The defined distance, may be different for different types of vehicles and may be defined on one or more parameters associated with the different types of vehicles. The one or more parameters for a vehicle may include, without limitation, speed of the vehicle, payload of the vehicle, stopping distance required by the vehicle and the like. For example, a loaded haul truck may require more stopping distance than an unloaded haul truck. In another example, for two vehicles having same payload, vehicle moving with faster speed will require more stopping distance than vehicle moving with a lesser speed.
Traffic management module 306 is configured to generate one or more traffic indicators based on the location information and the current status of the vehicle 206. The traffic indicators are one of a ROW traffic indicator, a Stop traffic indicator, a Null traffic indicator, or a Yield indicator. In an embodiment, traffic management module 306 generates the traffic indicator and transmits the generated traffic indicator to the vehicle 206 when the vehicle 206 is within the defined distance from the intersection. For example, based on precedence when a haul truck and a motor grader arrive at a lane intersection at the same time, the haul truck may be given preference. At such an instance, the haul truck may be given a ROW traffic indicator, while the motor grader may be given a STOP traffic indicator. Similarly, in case where a lane does not have lane intersections, a vehicle moving on that lane may be given a NULL traffic indicator, indicating the vehicle to continue moving. Thus, in one embodiment, as a vehicle travels and approaches an intersection 170 along the lane segments 160, traffic indicators are changed as each machine reaches a pre-defined distance from the intersection 170.

INDUSTRIAL APPLICABILITY

Traffic management system 202 described herein can be implemented in various locations where one or more vehicles move in synchronization with each other. Traffic management system 202 can be used to transmit traffic indicators to vehicles, such as, haul trucks, dozers, drills, etc. working at a mining location. The traffic indicators can be ROW, Stop, Yield, and Null. Thus, traffic management system 202 provides the benefits of automated and efficient fleet management, traffic management, lane management and the like for a mining location, thus providing for operator-free, safe, and economical operations at the mining location.

•••

**Task**
Please answer from the traffic management excerpt: when a haul truck and a motor grader reach a lane intersection at the same time, which one may be given preference?

•••

Calculated properties

Within G₀W₀@r²SCAN, AsTeY (Pnma, no. 62) is found to have a computed band gap by G0W0 of 0.58 eV.
Within r²SCAN+D4, TaTe5 (Cmcm, no. 63) is found to have a volume of 32.2 Å³/atom.
Ge3Se4(100) (P2_12_12_1, no. 19) was studied in r²SCAN+rVV10, where its surface energy equals 0.19 J/m2.
Within r²SCAN, the (131) surface of TaNb5C6 (C2/m) is found to have a work function of 3.62 eV.
A neutral Sr vacancy in Sr3GaP3 (Cmce) was studied in r²SCAN, where its change of the net moment by a vacancy equals 0.00 μB.
NTa2Zr(001) (P4/nmm, no. 129) was studied in r²SCAN (remark: on (001), next to N and Zr), where its barrier to splitting gaseous H2 in r2SCAN equals 0.44 eV, its barrier to splitting adsorbed H2 in r2SCAN equals 0.65 eV, its transition-state energy for splitting H2 in r2SCAN equals 0.44 eV and its energy of H2's fragments side by side in r2SCAN equals 0.27 eV.
Zr11VO24 (P1) was studied in HSE06, where its formation energy equals -3.50 eV/atom.
Interstitial F in ZnHfN2 (P3m1) was studied in r²SCAN, where its volume that one added F atom takes up equals 7.8 Å³ and its change of the cell's net moment with one F atom added equals 0.00 μB.
Within r²SCAN, Li5Ni9P7(10-10) (P-6, no. 174) is found to have an adsorption energy of F by r2SCAN of -1.329 eV.
The (411) surface of β-Sn (I41/amd) was studied in r²SCAN+rVV10 (remark: perhaps lowered by a distortion), where its surface energy equals 0.68 J/m2. In experiments on Sn (I41/amd), the mean surface energy is 0.685 J/m² (in Sn vapour, wire stretching).
The (010) surface of NbRe (Cmmm) was studied in r²SCAN, where its work function equals 4.64 eV.
N5ScTi4 (I4/m, no. 87) was studied in r²SCAN, where its elongation of the equilibrium shape equals 1, its flatness of the equilibrium shape equals 1.01, its mean surface energy of the equilibrium shape equals 1.455 J/m², its formation energy of a 5 nm particle equals -1.844 eV per atom and its sphericity of the equilibrium shape equals 0.81.
Within RPBE, Rh4Sc5Si10(110) (P4/mbm, no. 127) (remark: on (110), with the saddle 0.01 eV below the gas) is found to have a barrier to splitting gaseous H2 in RPBE of 0.00 eV.
BaCaO6Ti2 (Pmm2, no. 25) was studied in r²SCAN, where its formation energy equals -3.40 eV/atom.
Cl8Mn7O18Sb10 (P-1, no. 2) was studied in r²SCAN+U+rVV10, where its largest atomic moment equals 4.22 μB, its magnetisation equals 0.00 T and its lead of parallel spins over the best other order equals -5 meV per magnetic atom.
Within r²SCAN+rVV10, cubic GeMg2(110) is found to have a surface energy of 0.96 J/m2.
Within r²SCAN, Ca5Sn2 (Cccm, no. 66) is found to have a density of 3.19 g/cm³, an energy above competing phases of 50 meV/atom, a cohesive energy of 3.03 eV/atom and a states at Fermi level of 0.17 per eV per atom.
Within r²SCAN, Hf2Mn3Si (P63/mmc) (remark: the magnetic order is undecided) is found to have a largest atomic moment of 2.68 μB, a magnetisation of 0.19 T, a size of the spin polarisation at Fermi level of 2 % and a lead of parallel spins over the best other order of -58 meV per magnetic atom.
AsNaNiO4 (R-3, no. 148) was studied in PBEsol, where its volume equals 13.2 Å³/atom.
In2O7Ti2 (C2/m, no. 12) was studied in G0W0 with the Bethe-Salpeter equation (from r²SCAN), where its computed optical gap by G0W0 and the Bethe-Salpeter equation equals 4.64 eV, its energy of the lowest direct exciton by G0W0 and the Bethe-Salpeter equation equals 4.64 eV and its computed binding energy of the exciton that the optical gap counts equals 0.58 eV.
Within r²SCAN, AuNiSn2 (P-3m1, no. 164) is found to have a net magnetic moment of 0.00 μB/atom.
Within the study of a defect in HSE06 (in r²SCAN's lattice), Ni_i in HgMgS4Zn2 (I-42m, no. 121) is found to have a defect's donor level by HSE06, below the conduction-band bottom of 0.63 eV and a defect's deepest level by HSE06, from the nearer band edge of 0.96 eV.
Se4SnZn2 (I-4, no. 82) was studied in the study of doping limits (r²SCAN, against HSE06's band edges), where its p-type doping limit above the valence-band top equals 0.42 eV, its n-type doping limit below the conduction-band bottom equals -0.07 eV and its higher doping limit equals 0.42 eV.
GeSe2 (Fdd2, no. 43) was studied in r²SCAN+rVV10, where its formation energy equals -0.29 eV/atom. Experiment gives GeSe2 (P21/c) a formation enthalpy of -102 kJ/mol (by combustion calorimetry in fluorine).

•••

**Task solution**
The haul truck.